David Lubkin lubkin at unreasonable.com
Tue May 26 02:51:39 UTC 2015


Rafal wrote:

>An interesting question arises: a test capable 
>of discriminating the tails of a normal 
>distribution in a population of 10^30 humans 
>would have to have incredibly tight measurement 
>errors to be valid, i.e. to prevent random 
>fluctuations in scores from throwing up an IQ500 
>result due to luck in answering questions. This 
>means you would need to have many more test 
>items than in a regular IQ test, which may be 
>validated only up to an IQ of 180 or 
>thereabouts. So it could mean that many of the 
>10^30 humans would have to spend weeks on this 
>mega-IQ test before the smartest of them all 
>would be announced to the pan-galactic audience.

Your presumption is that IQ needs to be 
determined through answering a test. There are 
several dozen physical measurements that 
correlate with IQ, e.g., nerve conductive 
velocity, myelin sheathing, etc. We cannot 
directly measure intelligence reliably *yet*. But 
it's not clear there's an inherent reason why we 
couldn't. (And there are also simple subtests of 
regular IQ tests that are good first 
approximations of IQ, like reverse digit span: 
Given a sequence of n digits presented to you one 
per second, repeat the sequence in reverse order.)
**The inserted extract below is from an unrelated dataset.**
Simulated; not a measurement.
{"conductor": "Cu (fcc)", "grain_boundary": "asymmetric 52.2° boundary (3 -4 0)/(2 -11 10) (Σ75)", "guest": "H", "series": ["H at the asymmetric 52.2° boundary (3 -4 0)/(2 -11 10) (Σ75) of Cu (fcc)", "8.34 guests per nm² at the asymmetric 52.2° boundary (3 -4 0)/(2 -11 10) (Σ75) of Cu (fcc)"], "method_of_the_energies": "Plane-wave PAW DFT in our DFT code, at 0 K, without vibrations or spin–orbit coupling. The periodic cell has 265 atoms, and two boundaries about 15 Å apart, which an inversion makes alike. r²SCAN relaxed its atoms (to 0.015 eV/Å, on a coarser mesh, and without the program's test for saddles) and its third vector. The energies are single points on a mesh of 20 k-points in the whole zone, with a Gaussian smearing of 0.15 eV extrapolated to none, and with the search for lower electronic states on. Those in PBEsol and RPBE are on r²SCAN's structures, scaled evenly to each method's own bulk volume. The plane waves fade out smoothly around 540 eV in r²SCAN, 510 eV in PBEsol and 510 eV in RPBE. The segregation energy is the mean cost of moving a guest to the boundary from the perfect crystal, so a negative one favours the boundary. In the perfect crystal the guest has the lowest of 3 forms that r²SCAN relaxed, in holes that a learned potential proposed or in an atom's place. That cell is fixed, and has 144 sites and 78 k-points. Any of the host's atoms that are gained or lost count at the bulk's energy. The clean boundary has the same cutoffs and k-points.", "method_of_the_resistance": "Landauer transmission at zero bias between two semi-infinite perfect crystals, from plane-wave PAW DFT in our DFT code, in r²SCAN, PBEsol and LAK (the meta-GGA of Lebeda, Aschebrock and Kümmel), all on one structure. The junction's potential comes from a slab of 386 atoms, with about 15 Å or more of each crystal, k-points that span 38 Å or more, a Gaussian smearing of 0.1 eV and no search for lower electronic states. Each crystal's potential comes from a bulk run of its own. The plane waves fade out smoothly around 540 eV in r²SCAN, 510 eV in PBEsol and 570 eV in LAK. The conductance per area, G, is averaged over the electrons' energies at 300 K, with the atoms at rest, and is summed over 62 inequivalent k-points in r²SCAN, on a fixed mesh of 12×10. With G₁ and G₂ the perfect crystals' ballistic conductances, the specific resistance is 1/G − (1/G₁ + 1/G₂)/2, a formula that takes the arriving electrons' directions to be randomised. 1 fΩ m² is 10⁻¹⁵ Ω m². The junction is one boundary of the periodic cell, cut midway to the next on each side, and not relaxed again. The program's second, refined self-consistent run was left out.", "structure_found_by": "The clean boundary is the lowest that r²SCAN relaxed after a search on learned potentials. Each of its repeats was given 8 guests. 2 independent searches, and one more from their best, made 4,007 trials on the learned NEP89 and PET-MAD-XS, many with annealing, that varied the guests' places and the host's atoms. The learned PET-MAD ranked the best, and another learned potential annealed the lowest again. r²SCAN relaxed 9 candidates, and this is the lowest that ended soundly, as the coarser mesh ranked them. No larger repeat was tried, and the search kept the boundary to a layer about 10 Å thick. The host could rebuild, so the added resistance includes any change of the host's own form, and the segregation energy any gain that the clean boundary's search had missed.", "tests": "For three lone O and C atoms at such boundaries in Ru and Cu, finer meshes at the boundary changed the segregation energy by at most 0.025 eV (2.5%). A finer sum over k-points, with 15 Å of each crystal in place of 11, changed the added resistance by at most 3% of itself. The size and the mesh of the bulk's cell weren't tested, nor were thicker grains with a guest. Without one, grains about 1.7 times as thick changed the resistance by 7% in MoSi2, by 4% in Cu and by under 2% in seven other conductors. On 15 ordered grain boundaries in 11 conductors, 25 Å of each crystal in the slab changed the resistance by at most 0.5%. We also tested leaving out the program's second, refined self-consistent run. After a Gaussian smearing of 0.1 eV, that changed the resistance by about 1% at most in 15 boundaries of elemental metals, but by 5.5% in copper's coherent twin, which reflects only 3%, and by up to 10% in compounds. With Fermi–Dirac occupations at 300 K and k-points that span 57 Å, it changed by at most 2.5% in 18 small boundaries of six compounds, which include that worst one. As a second code, SIESTA with TBtrans repeated 14 of our smaller general boundaries and faults in PBEsol, on the same structures and by the same formula. Of those, 4 had guests, and all were drawn at random. It hadn't finished 7 more. Our DFT code's whole resistance differed from SIESTA's by a median 1.0%, and by at most 19%.", "lab_check": "We found no usable measurement of what a known amount of an impurity adds to a boundary's resistance. On elemental metals' clean boundaries this method missed its lab check, as in earlier studies, since real polycrystals resisted up to several times as much. These energies haven't been compared with measurements.", "geometry": {"chosen": "At random, from the boundaries with unlike planes on the two sides that fit a small periodic cell, are turned by over 15° and lie over 10° from a symmetric one, leaving out those near Σ3 to Σ11. It stands for a general boundary, but isn't a draw from a real film's.", "lower grain": {"plane": "(3 -4 0)", "along_x": "[4 3 1]"}, "upper grain": {"plane": "(2 -11 10)", "along_x": "[5 0 -1]"}, "disorientation_deg": 52.2, "that_smallest_equivalent_rotation's_axis_from_the_boundary's_normal_deg": 90, "sigma": 75, "largest_strain_of_either_grain_in_the_plane_percent": 0.0, "r²SCAN_lattice_constants_A": [3.576, 3.576, 3.576]}, "doubts": ["Some of these results are doubtful; see the notes after them."], "guests_per_nm2": 8.34, "segregation_energy_eV": {"r²SCAN": -0.28, "PBEsol": -0.21, "RPBE": -0.23}, "resistance": {"r²SCAN": {"specific_resistance_fOhm_m2": 0.402, "conductance_per_fOhm_m2": 0.7949, "perfect_crystal's_ballistic_conductance_per_fOhm_m2": 1.17, "percent_of_channels_reflected": 31.9, "percent_that_must_reflect_for_want_of_a_channel_at_the_same_wavevector_of_this_cell": 3.0, "change_in_the_resistance_on_every_other_k_point_percent": -0.2}, "PBEsol": {"specific_resistance_fOhm_m2": 0.378, "conductance_per_fOhm_m2": 0.8107, "perfect_crystal's_ballistic_conductance_per_fOhm_m2": 1.17, "percent_of_channels_reflected": 30.6, "percent_that_must_reflect_for_want_of_a_channel_at_the_same_wavevector_of_this_cell": 3.0, "change_in_the_resistance_on_every_other_k_point_percent": -0.3}, "LAK": {"specific_resistance_fOhm_m2": 0.424, "conductance_per_fOhm_m2": 0.7804, "perfect_crystal's_ballistic_conductance_per_fOhm_m2": 1.17, "percent_of_channels_reflected": 33.1, "percent_that_must_reflect_for_want_of_a_channel_at_the_same_wavevector_of_this_cell": 3.0, "change_in_the_resistance_on_every_other_k_point_percent": -0.2}}, "its_range_across_methods_as_percent_of_their_mean": 11.5, "resistivity_that_one_such_boundary_across_a_line_every_10_nm_would_add_uOhm_cm": {"r²SCAN": 4.02, "PBEsol": 3.78, "LAK": 4.24}, "the_clean_boundary": {"r²SCAN_energy_J_m2": 0.93, "specific_resistance_fOhm_m2": {"r²SCAN": 0.196, "PBEsol": 0.195, "LAK": 0.202}}, "added_resistance": {"fOhm_m2": {"r²SCAN": 0.206, "PBEsol": 0.183, "LAK": 0.222}, "as_percent_of_the_clean": {"r²SCAN": 105.1, "PBEsol": 93.7, "LAK": 110.1}, "agreement": "Every method has the resistance rise.", "fOhm_m2_on_every_other_k_point": {"r²SCAN": 0.202, "PBEsol": 0.179, "LAK": 0.22}}, "the_boundary": {"about": "In r²SCAN, against the perfect crystal with as many atoms. An atom is disturbed if its dozen or so nearest neighbours lie, as a root mean square, over 0.25 Å from their places on either side. Those counts, the distances and the holes are of the host's atoms alone. A guest's neighbours reach to 1.25 times its shortest bond to another element, allowing for the atoms' sizes.", "guests": [{"height_over_the_boundary's_plane_A": -0.4, "neighbours_A": [["Cu", 1.71], ["Cu", 1.73], ["Cu", 1.84], 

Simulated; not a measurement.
{"formula": "MgMnO3", "space_group": "Pnma", "property": "phonon spectrum", "method": {"name": "harmonic phonons by finite displacements in r²SCAN+U", "program": "The DFT code for the forces and phonopy 4.13 for the interpolation, with our own scripts for the force constants and sums", "known_error": "In our tests of r²SCAN on magnetic insulators, mostly with a U, the highest optical frequency at Γ, without any longitudinal shift, was typically 1% from the measured one and at worst 35% (17 crystals), and the entropy, which lacks the spins' part, up to 22% too low (4)."}, "notes": ["The force constants are from frozen waves at 8 distinct wavevectors, on a superlattice that is at least 9 Å across.", "The LO–TO splitting is from Born charges and ε∞ found by perturbation theory with PBEsol+U, on the crystal as relaxed in PBEsol+U, with a U of 3.9 eV on Mn, so the longitudinal modes and the highest frequency are less sure than the rest.", "On a superlattice under 10 Å across the displacements may be off by 5% or more, since it has few of the long waves on which they rest.", "The sums over the modes are given whether or not the crystal survives to each temperature, and leave out anharmonicity, thermal expansion and the spins' part.", "An instability between the calculated wavevectors could be missed, as could a weak one to a uniform strain.", "The Debye temperature is that of a Debye spectrum with the same mean frequency, and can lie far from the usual one, which rests on the sound waves.", "The dispersion's lines are in the reciprocal axes of the conventional cell, and run from Γ up to the wave that doubles the primitive cell. A point with * is interpolated, which is least sure for the lowest branches, and can make a real mode imaginary. At ζ = 0 the longitudinal modes have their shift for that direction. On a superlattice under 10 Å across, a low mode with * can be off by half or more, as one was in our test of HfVGe.", "Wavevectors q are in the reciprocal axes of the conventional cell.", "The remaining notes are on the crystal's structure and ground state.", "In our tests on oxides, the gap in r²SCAN with a U missed measured ones by 0.5 eV on average, and was about as often too wide as too narrow.", "r²SCAN+U can choose the wrong magnetic order, or give one to a crystal that really has none."], "caution": "The crystal's structure or ground state is in some doubt; see the notes after the results.", "structure": {"cell": {"a": 5.142, "b": 7.192, "c": 4.923}, "sites": [["Mg", "4c", 0.0652, 0.25, 0.4815], ["Mn", "4a", 0, 0, 0], ["O", "4c", 0.4469, 0.25, 0.6253], ["O", "8d", 0.194, 0.5648, 0.6882]], "relaxed_in": "r²SCAN+U (U = 1.7 eV on Mn)", "starting_structure": "a calculated one from the Materials Project"}, "values": {"has_imaginary_modes": false, "highest_frequency_cm-1": 775, "optical_frequencies_at_gamma_cm-1": [84, 129, 180, 201, 206, 217, 224, 228, 233, 249, 251, 258, 267, 269, 284, 292, 312, 316, 320, 339, 352, 356, 363, 367, 371, 377, 392, 392, 409, 426, 438, 441, 450, 469, 476, 494, 500, 505, 515, 522, 528, 535, 537, 542, 543, 554, 563, 577, 587, 594, 600, 617, 618, 637, 676, 746, 752], "frequencies_at_zone_boundary_cm-1": {"q = (0, 1/2, 0)": [106, 106, 106, 106, 175, 175, 193, 193, 198, 198, 228, 228, 250, 250, 266, 266, 291, 291, 311, 311, 318, 318, 329, 329, 345, 345, 377, 377, 399, 399, 430, 430, 438, 438, 453, 453, 468, 468, 492, 492, 514, 514, 538, 538, 541, 541, 565, 565, 568, 568, 574, 574, 602, 602, 629, 629, 695, 695, 751, 751], "q = (1/2, 0, 0)": [113, 113, 149, 149, 160, 160, 187, 187, 202, 202, 246, 246, 249, 249, 269, 269, 284, 284, 291, 291, 319, 319, 338, 338, 361, 361, 384, 384, 400, 400, 404, 404, 433, 433, 450, 450, 468, 468, 490, 490, 526, 526, 535, 535, 545, 545, 555, 555, 576, 576, 578, 578, 609, 609, 633, 633, 734, 734, 775, 775], "q = (1/2, 0, 1/2)": [115, 115, 157, 157, 172, 172, 201, 201, 209, 209, 230, 230, 250, 250, 266, 266, 280, 280, 299, 299, 305, 305, 306, 306, 325, 325, 377, 377, 414, 414, 421, 421, 429, 429, 446, 446, 482, 482, 494, 494, 496, 496, 531, 531, 543, 543, 565, 565, 567, 567, 571, 571, 586, 586, 619, 619, 722, 722, 741, 741], "q = (0, 0, 1/2)": [124, 124, 144, 144, 157, 157, 191, 191, 211, 211, 213, 213, 264, 264, 277, 277, 280, 280, 301, 301, 305, 305, 345, 345, 352, 352, 387, 387, 390, 390, 408, 408, 432, 432, 448, 448, 468, 468, 484, 484, 509, 509, 531, 531, 540, 540, 565, 565, 583, 583, 598, 598, 599, 599, 623, 623, 740, 740, 774, 774], "q = (1/2, 1/2, 0)": [145, 145, 145, 145, 182, 182, 182, 182, 204, 204, 204, 204, 268, 268, 268, 268, 299, 299, 299, 299, 331, 331, 331, 331, 370, 370, 370, 370, 410, 410, 410, 410, 439, 439, 439, 439, 482, 482, 482, 482, 525, 525, 525, 525, 550, 550, 550, 550, 582, 582, 582, 582, 622, 622, 622, 622, 756, 756, 756, 756], "q = (0, 1/2, 1/2)": [145, 145, 161, 161, 164, 164, 192, 192, 207, 207, 218, 218, 242, 242, 260, 260, 289, 289, 300, 300, 326, 326, 339, 339, 362, 362, 374, 374, 393, 393, 420, 420, 445, 445, 446, 446, 468, 468, 489, 489, 516, 516, 518, 518, 556, 556, 569, 569, 577, 577, 585, 585, 609, 609, 622, 622, 757, 757, 758, 758], "q = (1/2, 1/2, 1/2)": [162, 162, 162, 162, 181, 181, 181, 181, 230, 230, 230, 230, 235, 235, 235, 235, 282, 282, 282, 282, 307, 307, 307, 307, 373, 373, 373, 373, 420, 420, 420, 420, 454, 454, 454, 454, 469, 469, 469, 469, 522, 522, 522, 522, 552, 552, 552, 552, 576, 576, 576, 576, 600, 600, 600, 600, 735, 735, 735, 735]}, "dispersion_cm-1": {"(ζ, 0, 0)": {"ζ = 0": [0, 0, 0, 84, 129, 180, 201, 210, 217, 224, 228, 233, 249, 251, 258, 267, 269, 286, 292, 315, 316, 320, 339, 352, 358, 363, 367, 371, 377, 392, 392, 426, 438, 441, 444, 469, 475, 476, 494, 500, 505, 515, 528, 535, 537, 542, 543, 554, 563, 569, 577, 587, 600, 617, 618, 637, 676, 746, 751, 752], "ζ = 1/4*": [77, 85, 125, 138, 154, 158, 187, 193, 208, 216, 223, 223, 246, 251, 257, 276, 277, 281, 300, 304, 324, 329, 337, 338, 343, 370, 381, 386, 397, 397, 403, 417, 431, 432, 441, 464, 464, 477, 484, 507, 513, 518, 524, 541, 542, 548, 555, 559, 561, 564, 576, 593, 593, 620, 621, 639, 687, 753, 762, 766], "ζ = 1/2": [113, 113, 149, 149, 160, 160, 187, 187, 202, 202, 246, 246, 249, 249, 269, 269, 284, 284, 291, 291, 319, 319, 338, 338, 361, 361, 384, 384, 400, 400, 404, 404, 433, 433, 450, 450, 468, 468, 490, 490, 526, 526, 535, 535, 545, 545, 555, 555, 576, 576, 578, 578, 609, 609, 633, 633, 734, 734, 775, 775]}, "(0, ζ, 0)": {"ζ = 0": [0, 0, 0, 129, 130, 180, 201, 206, 217, 224, 233, 244, 249, 251, 258, 267, 269, 284, 292, 312, 320, 339, 352, 356, 363, 367, 368, 371, 377, 392, 408, 409, 426, 438, 441, 450, 469, 494, 500, 505, 515, 521, 522, 528, 535, 537, 542, 543, 563, 577, 587, 594, 600, 617, 618, 637, 663, 676, 746, 752], "ζ = 1/4*": [56, 57, 106, 131, 131, 181, 184, 191, 215, 223, 233, 241, 241, 257, 267, 272, 276, 293, 295, 306, 307, 331, 340, 350, 354, 356, 369, 378, 386, 406, 415, 421, 433, 438, 444, 449, 476, 476, 490, 507, 518, 518, 519, 533, 541, 542, 547, 551, 560, 577, 586, 591, 592, 612, 623, 635, 677, 689, 749, 751], "ζ = 1/2": [106, 106, 106, 106, 175, 175, 193, 193, 198, 198, 228, 228, 250, 250, 266, 266, 291, 291, 311, 311, 318, 318, 329, 329, 345, 345, 377, 377, 399, 399, 430, 430, 438, 438, 453, 453, 468, 468, 492, 492, 514, 514, 538, 538, 541, 541, 565, 565, 568, 568, 574, 574, 602, 602, 629, 629, 695, 695, 751, 751]}, "(0, 0, ζ)": {"ζ = 0": [0, 0, 0, 84, 129, 180, 201, 206, 217, 224, 228, 234, 249, 251, 258, 269, 281, 284, 292, 312, 316, 320, 352, 356, 363, 367, 367, 371, 383, 392, 392, 409, 426, 438, 443, 450, 469, 476, 494, 505, 515, 521, 522, 534, 535, 537, 543, 554, 563, 577, 585, 587, 594, 600, 618, 637, 676, 746, 752, 752], "ζ = 1/4*": [70, 90, 107, 145, 146, 178, 193, 194, 206, 208, 213, 238, 240, 246, 251, 270, 272, 288, 304, 313, 323, 342, 344, 346, 350, 359, 378, 379, 399, 400, 402, 403, 432, 435, 438, 440, 464, 465, 494, 507, 509, 518, 520, 530, 531, 541, 547, 565, 579, 580, 589, 591, 591, 605, 618, 638, 696, 754, 762, 764], "ζ = 1/2": [124, 124, 144, 144, 157, 157, 191, 191, 211, 211, 213, 213, 264, 264, 277, 277, 280, 280, 301, 301, 305, 305, 345, 345, 352, 352, 387, 387, 390, 390, 408, 408, 432, 432, 448, 448, 468, 468, 484, 484, 509, 509, 531, 531, 540, 540, 565, 565, 583, 583, 598, 598, 599, 599, 623, 623, 740, 740, 774, 774]}}, "density_of_states": {"bin_width_cm-1": 40, "percent_of_modes": [0, 0, 1, 6, 7, 7, 7, 8, 6, 7, 8, 7, 6, 9, 10, 5, 0, 1, 5, 1]}, "mean_frequency_cm-1": 407, "mean_frequency_by_element_cm-1": {"Mg": 290, "Mn": 341, "O": 468}, "debye_temperature_of_the_mean_frequency_K": 781, "widest_gap_cm-1": 24, "branch_groups": [{"branches": 56, "range_cm-1": [0, 639], "kinetic_energy_percent": {"O": 58, "Mg": 21, "Mn": 21}}, {"branches": 4, "range_cm-1": [663, 775], "kinetic_energy_percent": {"O": 91}}], "zero_point_energy_meV_per_atom": 75.7, "vibrational_free_energy_meV_per_atom": {"50 K": 76, "100 K": 75, "200 K": 70, "298 K": 58, "600 K": -13, "1000 K": -161}, "vibrational_entropy_J_per_K_mol_atoms": {"50 K": 0.3, "100 K": 2.2, "200 K": 8.5, "298 K": 14.7, "600 K": 29.3, "1000 K": 41.3}, "isochoric_heat_capacity_J_per_K_mol_atoms": {"50 K": 1.1, "100 K": 5.1, "200 K": 13.3, "298 K": 18.0, "600 K": 22.8, "1000 K": 24.1}, "isochoric_specific_heat_at_298_K_J_per_g_K": 0.707, "mean_on_site_force_constant_N_per_m": {"Mg": 140, "Mn": 443, "O": 232}, "rms_displacement_along_one_axis_at_298_K_Å": {"Mg": 0.08, "Mn": 0.05, "O": 0.07}, "rms_displacement_along_one_axis_at_0_K_Å": {"Mg": 0.053, "Mn": 0.033, "O": 0.053}, "rms_displacement_by_axis_at_298_K_Å": {"Mg": {"a": 0.069, "b": 0.094, "c": 0.074}, "Mn": {"a": 0.049, "b": 0.051, "c": 0.05}, "O": {"a": 0.069, "b": 0.074, "c": 0.068}}}, "ground_state": {"method": "r²SCAN+U", "program": "dft", "energy_above_hull_meV_per_atom": 71, "magnetic_order": "antiferromagnetic"}, "notes_on_the_results": {"notes": ["The optical frequencies at Γ are without the shift of the longitudinal modes, which takes none above the highest.", "The zone's boundary is listed only where a wave doubles the cell. The softest mode there has 41% of its kinetic energy on Mn, 39% on O and 19% on Mg, and moves the atoms mostly along c.", "The forces are those of its calculated antiferromagnetic order at 0 K.", "The remaining notes are on the crystal's structure and ground state.", "The crystal lies 71 meV per atom above another structure of this formula, one from the Materials Project in space group R-3."]}, "run_times": {"this_property": ["r²SCAN+U single point, 81 runs (spin-polarised): from 15 s (20 atoms, 192 k-points) to 3.1 min (40 atoms, 96 k-points) on 16 vCPUs, summing to 2.1 h.", "PBEsol+U single point (20 atoms, 72 k-points, spin-polarised): 20 s on 4 vCPUs (Intel Xeon).", "PBEsol+U single point (20 atoms, 216 k-points, spin-polarised): 37 s on 16 vCPUs (Intel Xeon).", "PBEsol+U relaxation (20 atoms, 72 k-points, spin-polarised, 5 steps): 22 s on 16 vCPUs (Intel Xeon).", "PBEsol+U single point with band energies, 4 runs (20 atoms, 216 k-points, spin-polarised): from 18 s (bands at 30 k-points) to 45 s (bands at 20 k-points) on 16 vCPUs (Intel Xeon), summing to 2.0 min.", "PBEsol+U DFPT permittivity and Born charges with their ground state (20 atoms, 144 k-points, further k-points of its own for the field's response, spin-polarised): 1.7 min on 16 vCPUs (Intel Xeon).", "phonopy, phonon spectrum and thermal properties from given force constants (20 atoms): 4 s on 4 vCPUs (AMD EPYC).", "phonopy, phonon density of states from given force constants (20 atoms): 2 s on 4 vCPUs (AMD EPYC).", "phonopy, phonon dispersion from given force constants (20 atoms): 2 s on 4 vCPUs (AMD EPYC).", "Together these used 35 vCPU-hours."]}}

Perhaps these measures would supplant traditional 
tests altogether. Perhaps they'd need to be 
normed with test subjects who took your 
über-test. (There's already a Mega Test.) Perhaps 
we'd give the über-test to an overclocked upload 
of the human, for while-you-wait service.

Of course, all this is species-specific. It'd be 
interesting to develop a test that works well 
both for human subjects and for non-human 
subjects with different physical limitations than 
we have, for the pan-galactic, all-species, mental olympics.


-- David.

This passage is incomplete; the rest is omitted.